When I am asked my recommendations for political non-fiction books, the top of my list is almost always Naomi Klein’s The Shock Doctrine (Chris Hayes’ Twilight of the Elites is a close second.)
Seven years after its publication, no other book better explains the state of the modern political world. The thesis of the book is simple: vulture capitalists saw profit to be had in institutions that eschewed profit to serve people, and when people would not give up those institutions, the vulture capitalists shocked entire populations into submission using disasters both natural and manmade as an opportunity to privatize entire industries. Kleptocracy, religious fundamentalism, ethnic sectarianism and dictatorship arose quickly from the ashes of stunned, impoverished and subjugated peoples, creating blowback for Western democracies even as the jet set luxuriated in champagne and caviar.
We are living that story today all over the world. Vladimir Putin’s takeover of Russia was the direct result of American-led privatization of the former Soviet Union’s assets, as Bill Clinton and Yeltsin worked to convert the USSR from Soviet Communism to American libertarianism overnight rather than manage a responsible transition to a Scandinavian-style democratic socialist system that might actually benefit a disoriented Russian people. Poverty and anger was the result, and desperate Russians (particularly from rural areas) sought to make their country great again by electing a despot who they imagined would bring back the glory days. Now with Russian interference in the U.S. election, many American elites who instigated the Yeltsin-era collapse have paid the price for their greed in spades, with a particularly bitter irony for the Clinton family.
It happened, too, in Iraq. The American invasion was in part an excuse to destroy every state-run institution in Iraq–not just the oil infrastructure, but every other aspect of civic life under a low flat tax. The enforced libertarianism of the austerity coup and the handover of Iraqi-held assets to multinational corporations was a major factor in creating the homegrown Iraqi insurgency that ultimately led in part to the rise of ISIS. Innocents the world over, including thousands of American soldiers, have paid the price for that unconscionable greed.

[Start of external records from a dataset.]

1. Br6 Ca2 Mn1 (#162): hybrid DFT (HSE06) calculated minimum direct band gap 5.09 eV
2. In5 Y3 (#65): DFT (r2SCAN) DOS at the Fermi level 0.44 per eV per atom
3. LiAgMnCl6 (P-31c): r2SCAN+U main component V_zz of the EFG tensor at Li 0.011 ×10²¹ V/m², lithium electric field gradient (EFG) asymmetry parameter 0.00, modulus of the lithium nuclear quadrupole coupling e²Qq/h 0.010 MHz, position of the highest-frequency peak in the lithium NQR spectrum 0.005 MHz, main component V_zz of the EFG tensor at Ag -1.75 ×10²¹ V/m², silver electric field gradient (EFG) asymmetry parameter 0.00
4. K2BaPb3O8 (R3m): DFT (r2SCAN) mean Bader charge on potassium atoms 0.84 e, mean Bader charge on barium atoms 1.60 e, mean Bader charge on lead atoms 2.06 e, mean Bader charge on oxygen atoms -1.18 e
5. Cu1 Hf3 Zn3 (#44): DFT (r2SCAN) occupation n_5d per Hf atom 3.4, occupied Hf 5d band centre relative to E_F -1.82 eV, occupation n_3d per Cu atom 9.7, occupied Cu 3d band centre relative to E_F -3.42 eV, occupation n_3d per Zn atom 9.9, occupied Zn 3d band centre relative to E_F -7.29 eV
6. Ac2 Mg1 O6 Zr1 (#14): DFT (r2SCAN) shortest Zr–O bond length 2.09 Å, shortest Mg–O bond length 2.10 Å, shortest Ac–O bond length 2.51 Å
7. AmHP4O12 (P-1): DFT (r2SCAN) total magnetic moment per atom 0.33 μ_B/atom
8. B2 La3 Li1 O8 (#164): r2SCAN shifted to the HSE06 gap n_∞ 2.00, electronic part of the relative permittivity (ε_el) 4.00, index of refraction n for 589 nm light 2.03, Δn (long-wavelength limit) 0.066, birefringence value (Δn) at λ = 589 nm 0.070, Abbe number 43
9. Al1 Ga1 Zn4 (#47): DFT (r2SCAN) unscreened free-carrier plasma energy ħω_p 10.73 eV, lowest of the three principal unscreened plasma energies 10.29 eV, ħω of the lowest plasmon 13.43 eV, localized surface plasmon resonance quality factor −ε_1/ε_2 at 633 nm 1.5, solar energy absorption of an opaque layer 11 %, VLT (10 nm film) 13 %
10. As1 Cr2 N1 (#59): DFT (r2SCAN) mean Bader charge on chromium atoms 1.23 e, mean Bader charge on arsenic atoms -0.89 e, mean Bader charge on nitrogen atoms -1.57 e
11. Br1 I1 K4 O1 (#107): r2SCAN+rVV10 electron band mass 0.40 m_e
12. Ba2Ag3Zn4In (P-4m2): DFT (r2SCAN) unscreened free-carrier plasma energy ħω_p 3.95 eV, lowest of the three principal unscreened plasma energies 3.12 eV, ħω of the lowest plasmon 9.36 eV, localized surface plasmon resonance quality factor −ε_1/ε_2 at 633 nm 0.95, solar energy absorption of an opaque layer 30 %, VLT (10 nm film) 31 %
13. Co1 La1 O6 Se1 (#149): r2SCAN+U modulus of elasticity in shear 67.2 GPa, modulus of elasticity 178 GPa, Poisson ratio (ν) 0.32, ρ_calc 5.70 g/cm3, bulk modulus B 165 GPa, universal anisotropy factor A_U 1.0
14. Y1 Zn11 (#141): DFT (r2SCAN) mean Bader charge on yttrium atoms 1.66 e, mean Bader charge on zinc atoms -0.15 e
15. Ba2TeS (P4/mmm): r2SCAN+rVV10 electron band mass 0.40 m_e
16. Hg1 O1 Se1 Tl4 (#11): r2SCAN+rVV10 occupation n_2p per O atom 4.9, occupied O 2p band center relative to the valence band maximum -2.87 eV, occupation n_4p per Se atom 4.5, occupied Se 4p band center relative to the valence band maximum -1.85 eV
17. Nb2 O7 Sr3 (#139): DFT (r2SCAN) 4d-projected local density of states at the Fermi level per eV per strontium atom 0.049, 4d-projected local density of states at the Fermi level per eV per niobium atom 1.01, 2p-projected local density of states at the Fermi level per eV per oxygen atom 0.048
18. Cl6 Ir1 K3 (#14): r2SCAN+rVV10 density-of-states mass of conduction electrons 3.4 m_e, effective conduction band density of states (300 K) 1.5e+20 cm⁻³, energy difference between the first and second conduction bands 0.00 eV, effective mass of a hole (m*_h) 18 m_e, hole density-of-states effective mass 16 m_e, effective density of states for holes at T = 300 K 1.6e+21 cm⁻³
19. As4 Cu1 Ge2 Si1 (#42): DFT (r2SCAN) mean Bader charge on copper atoms 0.23 e, mean Bader charge on germanium atoms 0.44 e, mean Bader charge on silicon atoms 1.13 e, mean Bader charge on arsenic atoms -0.56 e
20. Cs1 N3 O4 S2 (#14): DFT (r2SCAN) occupation n_2p per O atom 4.8, occupied O 2p band center relative to the valence band maximum -3.48 eV
21. Ag1 Fr1 N2 O6 (#12): DFT (r2SCAN) formation energy per atom -0.68 eV/atom
22. Ag2 Ca1 Y2 (#127): DFT (r2SCAN) atomic volume 26.9 Å^3/atom
23. Cl6 In1 K1 Na2 (#146): r2SCAN+rVV10 density-of-states mass of conduction electrons 0.84 m_e, effective conduction band density of states (300 K) 1.9e+19 cm⁻³, energy difference between the first and second conduction bands 2.59 eV, effective mass of a hole (m*_h) 21 m_e, hole density-of-states effective mass 27 m_e, effective density of states for holes at T = 300 K 3.6e+21 cm⁻³
24. Au4 Pd1 Sn3 Sr2 (#115): DFT (r2SCAN) unscreened free-carrier plasma energy ħω_p 4.66 eV, lowest of the three principal unscreened plasma energies 3.44 eV, ħω of the lowest plasmon 11.57 eV, localized surface plasmon resonance quality factor −ε_1/ε_2 at 633 nm 0.30, solar energy absorption of an opaque layer 38 %, VLT (10 nm film) 28 %
25. SrPt2Ge2 (I4/mmm): DFT (r2SCAN) ω_p 4.83 eV, root-mean-square Fermi velocity 6.13 ×10⁵ m/s, figure of merit ρ_0λ 13.4 ×10⁻¹⁶ Ω m², lowest plasma frequency ω_p 3.00 eV, highest plasma frequency ω_p in any direction 5.52 eV, figure of merit ρλ along the optimal transport axis 10.1 ×10⁻¹⁶ Ω m²
26. Ru4 Ta1 Ti3 (#47): DFT (r2SCAN) formation energy per atom -0.73 eV/atom
27. Cr1 Pt2 Ta1 (#123): DFT (r2SCAN) position of the reflectivity dip 740 nm, reflectance at the dip 50 %
28. Sr2IrIn (Amm2): DFT (r2SCAN) 4d-projected local density of states at the Fermi level per eV per strontium atom 0.31, 5d-projected local density of states at the Fermi level per eV per iridium atom 0.41, 5s-projected local density of states at the Fermi level per eV per indium atom 0.027, 5p-projected local density of states at the Fermi level per eV per indium atom 0.55
29. Ir1 Se4 Ti1 (#12): r2SCAN+rVV10 ω_p 2.18 eV, root-mean-square Fermi velocity 2.86 ×10⁵ m/s, figure of merit ρ_0λ 31.8 ×10⁻¹⁶ Ω m², lowest plasma frequency ω_p 1.42 eV, highest plasma frequency ω_p in any direction 2.89 eV, figure of merit ρλ along the optimal transport axis 18.2 ×10⁻¹⁶ Ω m²
30. Ca2Ni4IrSb3 (P-4m2): DFT (r2SCAN) occupation n_3d per Ni atom 9.0, occupied Ni 3d band centre relative to E_F -2.01 eV, occupation n_5d per Ir atom 8.3, occupied Ir 5d band centre relative to E_F -2.63 eV, occupation n_5s per Sb atom 1.7, occupied Sb 5s band centre relative to E_F -10.30 eV
31. B1 Co2 Si1 Y1 (#107): DFT (r2SCAN) main component V_zz of the EFG tensor at Y -4.40 ×10²¹ V/m², yttrium electric field gradient (EFG) asymmetry parameter 0.00, main component V_zz of the EFG tensor at Co -1.36 ×10²¹ V/m², cobalt electric field gradient (EFG) asymmetry parameter 0.64, modulus of the cobalt nuclear quadrupole coupling e²Qq/h 13.8 MHz, position of the highest-frequency peak in the cobalt NQR spectrum 2.82 MHz
32. In3 Mg1 Sc5 (#193): DFT (r2SCAN) formation energy per atom -0.46 eV/atom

And, of course, it happened here in America. The same vulture capitalists who devastated the Russian and Iraqi towns and countrysides and gave rise to Vlaidimr Putin and ISIS, also did the same to the American Rust Belt. Entire communities were left to rot and die as factories were closed and jobs automated and sent overseas, just to boost next quarter’s stock returns and make the .1% even more fantastically richer. Youngstown, Ohio, shared much the same fate as Vladivostock and Baghdad, its citizens left behind and turned to indentured servants in a dystopia of despair so that a few incompetent elites in a pretend meritocracy could profit more obscenely from the excess than any Roman Emperor or French King. As in Russia, they voted to make their country great again by punishing the elites they rightly felt had betrayed them–even if it meant electing a racist, ignorant buffoon to the Oval Office.
It’s not always the direct doing of the vultures through military or economic aggression. Sometimes they swoop in after natural disasters, as occurred in New Orleans after Katrina when the public schools were converted into a failed privatization experiment. In the case of climate change, lucrative fossil fuel consumption neatly causes Arctic melt that in turn allows further irresponsible exploitation of carbon reserves. It also coincidentally worsens natural disasters that create the opportunity for more creative destruction and privatization at the expense of vulnerable people, species and habitats. It’s a perfect circle of greed and death.
And now the same thing is being done to Puerto Rico. Vulture capital has spent the last decade slowly grinding down the island territory into a cruel debtor’s prison so that Wall Street can scoop up unearned nickels from the impoverished populace. No sooner had Hurricane Maria departed than the same debt dealers were offering Puerto Ricans even more rope with which to entrap them. Wall Street has long been slavering over Puerto Rico’s electric utility, and now sees even more opportunity for privatizing it in the wake of the destruction.
There is no particular reason for America’s pro-business conservatives to come too quickly to Puerto Rico’s aid. The entire ideology of vulture conservatism is that government is incapable of helping, and that communities must fend for themselves (particularly if they lack the right skin tone and dialect.) But beyond that, there is no incentive for the hedge fund class to see Puerto Rico recover too quickly. It’s in their best interest to see Puerto Rico make a painful, grinding transition to full privatization, more debt and endless punitive interest payments.
People of good will must not allow that to happen. The people of Puerto Rico deserve better than the fate of the people of Ohio, Russia and Iraq.
And it’s our job as responsible citizens not just to hold accountable the current megalomaniac in the White House and his most immediate bigoted enablers, but also more importantly the cesspool of murderous corporate and financial sector greed that created him, and all the myriad crises plaguing our modern world.